Optimization Techniques Using the MRB and Their Evaluation on the Multi-PSI/V2

by
Y. Inamura, N. Ichiyoshi, K. Rokusawa
& K. Nakajima

April, 1989

© 1989, ICOT



Mita Kokusai Bldg. 21F 4-28 Mita 1-Chome Minato-ku Tokyo 108 Japan (03) 456-3191~5 Telex ICOT J32964

# Optimization Techniques Using the MRB and Their Evaluation on the Multi-PSI/V2

Yū Inamura Nobuyuki Ichiyoshi Kazuaki Rokusawa Katsuto Nakajima Institute for New Generation Computer Technology

#### Abstract

The Multi-PSI/V2, a loosely coupled multiprocessor running the parallel logic programming language KL1 (kernel language version 1), has been developed for conducting parallel software research and for testing various new implementation techniques.

From the outset of the design of the KL1 implementation on the machine, attention has focused on the realization of efficient memory management, which is one of the serious problems of a committed-choice language implementation. The new multiple reference bit (MRB) technique provides a way of performing incremental local garbage collection efficiently. It turns out that the MRB information can be used also for destructive up date of structure elements, speedup of the built-in constant-time merger, and efficient inter processor data management. This paper describes these optimization techniques. Measurement results are also given, and they confirm the effectiveness of the optimization.

## 1 Introduction

The Multi-PSI/V2 [6, 7] is a loosely-coupled multiprocessor developed in the Japanese fifth generation computer system (FGCS) project. The purpose of development was (1) to provide a system powerful enough to run large-scale parallel logic programs before the Parallel Inference Machine (PIM) [4], one of the targets of the project, is available, and (2) to test various new implementation techniques for KL1. The initial implementation of the parallel inference machine operating system (PIMOS) [2] has been completed and some medium-scale programs are running. Performance measurements are also being conducted.

In designing the KL1 implementation on the Multi-PSI/V2, much attention has been paid to the memory management scheme. This is because the heap-based execution of KL1 consumes memory quite rapidly, and it is expected that a naively implemented memory management scheme will become a limiting factor of the overall system throughput.
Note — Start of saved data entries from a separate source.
First-principles data

[r2SCAN+rVV10] EtCOOH adsorbed on hydroxylated α-Al2O3(0001), with 15.3 bridging OH per nm², coverage 0.73 per nm², intact (remark: not checked against measurements): E_ads (negative for stable adsorption) = -1.04 eV
[HSE06+rVV10 on r2SCAN+rVV10 geometries] one yttrium adatom on unsupported graphene with a 555–777 reconstructed divacancy (remark: not checked against measurements; an electronic state is unsure): Eb for penetration through the sheet, from the landing site = 6.57 eV
[CCSD(T)//ωB97X-D3(BJ)] NCO⁻ + TeCl fragmentation channel in DEA to gaseous TeCl(NCO) (remark: not checked against measurements): minimum energy thermochemically required for the reaction at 0 K = -1.07 eV
[transition-state theory on CCSD(T)//PBE0-D3(BJ)] gas-phase reaction Rh(acac)(C2H4)2 + H2 → RhH(C2H4)2 + Hacac, acac: acetylacetonato (remark: not checked against measurements; the saddle lies below the separated products; oxidative addition wasn't searched): log10(k′/s⁻¹), with k′ the pseudo-first-order rate constant at 100 Pa co-reactant and 200 °C = -9.1, log10(k′/s⁻¹), with k′ the pseudo-first-order rate constant at 100 Pa co-reactant and 300 °C = -6.7, log10(k′/s⁻¹), with k′ the pseudo-first-order rate constant at 100 Pa co-reactant and 400 °C = -5.0
[transition-state theory on optB88-vdW//r2SCAN+rVV10] clean (110) surface of tungsten, dimethylbis(methylcyclopentadienyl)hafnium adsorbed on a full inhibitor layer of aniline (bound by aniline → C6H6N* + ½ H2; 2.0 per nm²), 1.48 nm² cell (remark: not checked against measurements; with estimated vibrations): Arrhenius activation energy for molecular desorption (250 °C) = 1.05 eV, 150 °C rate constant for desorption as the intact molecule, as log10(k/s⁻¹) = 5.8, 250 °C rate constant for desorption as the intact molecule, as log10(k/s⁻¹) = 8.2, 350 °C rate constant for desorption as the intact molecule, as log10(k/s⁻¹) = 9.8
[r2SCAN+rVV10] Si2H6 adsorbed on hydroxylated bixbyite Y2O3(111), with 3.1 bridging OH per nm², coverage 0.52 per nm², intact (remark: some Bader basins are ill defined): net Bader charge of the adsorbate = -0.01 e
[RPBE//rev-vdW-DF2] the reaction Nb(CH3)2Cl* → Nb(CH3)Cl* + CH3* on Si-terminated NbSi2(10-12) (remark: the surface itself rearranges): activation energy from the adsorbed reactant = 0.38 eV
[ωB97M-V/C-PCM//B3LYP-D4] the aqueous cleavage of the Si-Ge bond of Si(GeH3)2(OH)-GeH3 (a cluster model of SiGe) by OH⁻, 3 further explicit waters, etchant at 1 mol/L, associative path (remark: this method missed its lab check): Gibbs free energy of the product complex relative to the separated reactants at 25 °C = -87.9 kJ/mol
[r2SCAN+rVV10] free-standing (100) slab of polar orthorhombic (Pca21) Hf0.5Zr0.5O2 with 6 cation layers, polar axis c, Hf and Zr in alternate planes, with 1 × (3 O replaced by 2 N) on each face per 26 Å² cell (remark: not checked against measurements; the k-mesh can miss a band edge): electron affinity from the bulk CBM at the positive polar surface = 3.43 eV, electron affinity χ of the negatively poled surface, referenced to the bulk conduction band minimum = 3.68 eV
[HSE06-D3//r2SCAN+rVV10] HBr adsorbed on hydroxylated monoclinic HfO2(-111), with 2.3 terminal OH, 2.3 bridging OH and 2.3 H2O per nm², coverage 0.76 per nm², reacted: split into Br (on Hf) and H (on O), 1 Br-H bond opened (remark: not checked against measurements; other products may be lower): reactive chemisorption energy, gas-phase reference (negative = exothermic) = -1.78 eV
[r2SCAN meta-GGA] amorphous oxide of In and Zn in the atomic ratio 2:1, In atom (bonded to 6 O; 3.78 Å from the defect) at interstitial H (charge -1; as a hydroxyl; nearest metals Zn at 2.5 Å, Zn at 2.6 Å, In at 2.6 Å, In at 2.6 Å and In at 2.8 Å) (remark: such values missed their lab check, which had only other elements; a learned potential made the glass; it may ionize in a larger cell; metals trap two of the electrons, and in HSE06 such forms are almost never as stable as charge +1; includes a lasting rearrangement of the glass): C_Q(¹¹⁵In) = -184 MHz, EFG asymmetry parameter η = 0.86
[ωB97X-D3(BJ)] gas-phase reaction Ti(N(CH3)2)4 + SiH(NH2)3 → TiH(N(CH3)2)3 + Si(NH2)3(N(CH3)2), second reactant: a molecular model of a hydride on nitride; surface modeled: silicon nitride: length of the newly formed Ti–H bond in the first product = 1.73 Å, Mayer's bond order for the new titanium-hydrogen bond in the first-listed product = 0.92, Hirshfeld atomic charge of titanium in product 1 = 0.43 e, r(Si–N) for the bond formed in the second product = 1.72 Å, MBO of the newly formed Si–N bond in product 2 = 1.11, partial atomic charge of silicon in the second product (Hirshfeld method) = 0.47 e
[transition-state theory on r2SCAN+rVV10] clean (0001) surface of ruthenium, HfCl4 adsorbed on a full inhibitor layer of thiophene (bound by thiophene → C4H4S*; 2.5 per nm²), 1.57 nm² cell (remark: not checked against measurements; with estimated vibrations): Arrhenius activation energy for molecular desorption (250 °C) = 1.09 eV, base-10 logarithm of the Arrhenius A factor for non-dissociative desorption in s⁻¹ at 250 °C = 17.6, 150 °C rate constant for desorption as the intact molecule, as log10(k/s⁻¹) = 4.6, 250 °C rate constant for desorption as the intact molecule, as log10(k/s⁻¹) = 7.1, 350 °C rate constant for desorption as the intact molecule, as log10(k/s⁻¹) = 8.8
[r2SCAN meta-GGA] nitrogen-on-oxygen substitutional defect in amorphous indium-gallium-zinc oxide (In:Ga:Zn molar ratio of 4:2:3), mean over sites (remark: a learned potential made the glass; not checked against measurements, and a related check on crystals missed; a single hole may be bound too weakly): (0/1+) charge transition level below the CBM = 0.73 eV, (1-/0) charge transition level below the CBM = 0.41 eV, (0/1+) charge transition level above the VBM = 0.39 eV, (1-/0) charge transition level above the VBM = 0.69 eV
[PBE0-D3(BJ)//ωB97X-D3(BJ)] gaseous GaCl3(NH3), name: amminetrichlorogallium (remark: not checked against measurements): vertical ionization potential = 10.55 eV, adiabatic ionization energy = 10.05 eV, electron affinity at the fixed neutral geometry = 0.26 eV, EA_ad (anion is a loosely bound fragment complex) = 0.91 eV, vertical detachment energy of the anion (weakly bound fragments) = 3.47 eV
[CCSD(T)//ωB97X-D3(BJ)] dissociative electron capture by gaseous InH2Cl to give InH2 + Cl⁻ (remark: not checked against measurements): minimum energy thermochemically required for the reaction at 0 K = 0.67 eV
[r2SCAN+rVV10] Se-substitutional Ni in freestanding ML 1T-PtSe2 (remark: such values missed their lab check): (0/1+) charge transition level above the VBM = -0.13 eV, (0/1+) charge transition level below the CBM = 1.71 eV, ε(+1/0) vs. vacuum = -6.08 eV, (1-/0) charge transition level above the VBM = 1.59 eV, (1-/0) charge transition level below the CBM = -0.02 eV, ε(0/-1) vs. vacuum = -4.36 eV
[DFT (PBEsol)] antipolar o-ZrO2 (Pbca) with 6.25% Gd cation substitution compensated by 1.56% vacancies on the O sublattice, clamped to the polar phase's (001) plane at +3% biaxial strain, in its own lowest orientation, one quasi-random Zr30Gd2O63 cell (remark: not checked against measurements): relative energy (polar Pca2_1 film = 0) = -21.2 meV per formula unit
[HSE06 hybrid DFT] model 2 of the SiO2/Si(111) interface, Si atom (bonded to 1 H at 1.46 Å and 3 O at 1.61 to 1.62 Å; 1.2 Å into the amorphous SiO2 from the interface) in a stack (remark: one small model of the interface): q_IAO(Si) in the ground state = 1.53 e
[r2SCAN+rVV10] a free-standing (112) film of 8 cation layers cut from tetragonal (P42/nmc) ZrO2, indexed on a 3.6 × 3.6 × 5.2 Å cell, with 3 NH3 taken up on each face per 37 Å² cell (remark: not checked against measurements; it may have no barrier to the lower form; only metastable): specific surface energy (mean of both faces, relative to the crystal and free NH3 at 0 K) = 0.42 J/m², E_rel w.r.t. monoclinic P21/c bulk and NH3(g) at 0 K = 181.8 meV per cation, E_ads per NH3 on the clean slab (negative if exothermic) = -1.172 eV, E_rel with respect to the lowest minimum located for this film = 55 meV per cation
[ωB97X-D3(BJ)] gaseous Me2S⁺, doublet, cation of: dimethyl sulfide: shortest C–H bond length = 1.089 Å, longest C–H bond distance = 1.095 Å, r(C–S) = 1.770 Å
[r2SCAN+rVV10 with HSE06 band edges] rhombohedral MoS2, zinc-on-molybdenum substitution (Zn_{Mo}): ZPL energy for hole capture by the -2 charge state = 0.98 eV, dFC (hole capture, initial charge state -2) = 0.06 eV, PL band width W(300 K) for hole capture by the -2 state = 0.13 eV
[transition-state theory on rev-vdW-DF2//r2SCAN+rVV10] I-covered Ti(0001) (0.8 I atoms per nm² on the terrace), etch step *TiI + *I → TiI2(g) (the Ti is an adatom, and takes I from the terrace), 1.19 nm² cell (remark: not checked against measurements; its electronic state is in doubt; r2SCAN+rVV10's magnetism here may be an artefact; the products lie above the transition state; the saddle may be that of another motion): log10[k(25 °C)/s⁻¹] for crossing the barrier = 11.2, log10[k(250 °C)/s⁻¹] for crossing the barrier = 11.7, log10[k(600 °C)/s⁻¹] for crossing the barrier = 11.9
[PBEsol ΔSCF on r2SCAN geometries] rutile GeO2 (P42/mnm, No. 136), hafnium-on-germanium substitution (Hf_{Ge}), charge 0, atom: Ge with 6 O at 1.86 to 1.92 Å, 2.9 Å from the defect (remark: such values missed their lab check): Ge 2p core-level shift (CLS) referenced to the ideal bulk crystal = -0.07 eV
[HSE06 hybrid DFT] O-vacancy defect near the interface of an amorphous SiO2 film on amorphous InGaZnO4 (model #2), 0.5 Å into the amorphous SiO2 from interface 2 (remark: one site in one model; shallow levels aren't counted; includes a wider rearrangement of the stack): lowest-formation-energy charge state with the Fermi level at the valence band edge of amorphous InGaZnO4 = 2 e, stable charge state with the Fermi level at the conduction band minimum of a-InGaZnO4 = 0.00 e
[PBE0-D3(BJ)//ωB97X-D3(BJ)] gaseous IrCp(CNMe), name: (cyclopentadienyl)(methyl isocyanide)iridium (remark: not checked against measurements): anion VDE = 1.63 eV
[transition-state theory on optB88-vdW//r2SCAN+rVV10] NH2/NH-terminated amorphous Si3N4 (4.3 NH2/nm², 4.3 NH/nm²), reaction N-H* + HfCp(NMe2)3 → N-Hf(C5H5)(NMe2)2* + HNMe2 (HfCp(NMe2)3 = (cyclopentadienyl)tris(dimethylamido)hafnium) at a full inhibitor layer of pivalic acid (bound by tBuCOOH + NH2* → C5H9O2* + NH3; 3.4 per nm²), 1.16 nm² cell, gas at 10 Pa (remark: not checked against measurements; from a constrained structure, not a true saddle; its edge-sharing tetrahedra may be unusually reactive; one patch of a glass that a learned potential made; the final products' energy is unknown; the slab has a lower form; with estimated vibrations): log10 of the site-normalized net reaction rate in s⁻¹ at 150 °C, with competing channels neglected = -118.5, log10 of the site-normalized net reaction rate in s⁻¹ at 250 °C, with competing channels neglected = -96.6, log10 of the site-normalized net reaction rate in s⁻¹ at 350 °C, with competing channels neglected = -81.8
[r2SCAN + transition-state theory with r2SCAN vibrations] monoclinic Au-Al compound AuAl (P21/m, No. 11), 0.2 at.% excess Au, cell with β = 92° (remark: this method missed its lab check on diffusion in compounds; a lower path may exist): Arrhenius activation energy at 300 °C of the net-transport (not tracer) diffusivity of whole formula units (across (100)) = 1.10 eV, log10 of the net-transport (not tracer) diffusivity of whole formula units in cm²/s at 100 °C (across (100)) = -19.2, log10 of the net-transport (not tracer) diffusivity of whole formula units in cm²/s at 300 °C (across (100)) = -13.9, log10 of the net-transport (not tracer) diffusivity of whole formula units in cm²/s at 400 °C (across (100)) = -12.5, Arrhenius prefactor of the formula-unit net-transport diffusion coefficient perpendicular to (100) = 5e-05 cm²/s, activation volume of the net-transport (not tracer) diffusivity of whole formula units (across (100)) = 0.73 atomic volumes
[optB88-vdW//rev-vdW-DF2] bond scission in adsorbed NH2 yielding NH* + H* on the Ni/Si termination of NiSi(010) (Miller indices for b < a < c) (remark: not checked against measurements): surface reaction energy ΔE, each adsorbate in its own cell = -0.33 eV
[r2SCAN+rVV10] otherwise H-passivated 4H-SiC(000-1) surface with bilayer-high steps, reaction SiCl3CH3(g) → SiCl2CH3* + Cl* (dissociative adsorption; SiCl2CH3 goes to the C atom and Cl to the Si atom) at an atom of a step's edge and a top atom bonded to it (bare Si and bare C), 2.62 nm² cell (remark: not checked against measurements): E_ads before reaction (negative = bound) = -0.54 eV, ΔE_rxn from the separated reactants to the product = -3.23 eV
[PW6B95-D3(BJ)//ωB97X-D3(BJ)] gas-phase reaction Hf(CH3)2Cp2 + Si(O)(OSiH3)3 → Hf(CH2)(CH3)Cp2 + Si(OH)(OSiH3)3, second reactant: a molecular model of a non-bridging oxygen, which is an Si-O radical; surface modeled: silica (remark: not checked against measurements): ΔH_rxn at 298 K = -97.9 kJ/mol
[HSE06-D3(BJ)//r2SCAN+rVV10] H/Si(110) surface, H-covered everywhere but the reaction site, reaction CH3* + H* → CH4(g) (recombinative desorption) at two bonded surface atoms (Ge-CH3 and Ge-H), 1.25 nm² cell (remark: not checked against measurements): reaction energy ΔEr to the isolated products = 1.10 eV, reaction energy with products still adsorbed = 0.90 eV, desorption energy of the gas-phase product = 0.20 eV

The multiple reference bit (MRB) scheme [1] provides a way to perform incremental garbage collection. It turns out that the MRB information can be used not only for incremental garbage collection but also for various other optimization techniques related to memory management. This paper describes these optimization techniques, and gives the results of the performance measurements. The results confirmed the effectiveness of the optimization techniques, and proved that the wide applicability of the MRB mechanism.

# 2 The MRB Scheme

The MRB is one-bit information attached to every reference pointer. The implementation maintains the MRB so that if the MRB of the pointer is off, the pointer is guaranteed to be the sole pointer to the data. When a pointer with the MRB off is consumed — i.e. the referenced data is read and the pointer is no longer needed, or the pointer is simply discarded —, the memory area occupied by the data can be reclaimed because it becomes inaccessible from the program.

As for variables, one can have up to two pointers with the MRB off. Typically, a variable is shared by a producer process and a consumer process, and is instantiated to a concrete data via one of the pointers, and the variable cell together with the data will be reclaimed when the data is read via the other pointer.

It can be decided at compilation which pointers are consumed or duplicated in a reduction using a given clause. The compiler generates instructions for reclaiming garbage data or instructions for turning the MRB of the pointer on. One of the merits of the MRB technique is that no extra memory accesses are needed except when the referenced data is garbage collected by the scheme. This will be all the more important in a shared-memory multiprocessor like the PIM, where memory access contentions should be kept as infrequent as possible.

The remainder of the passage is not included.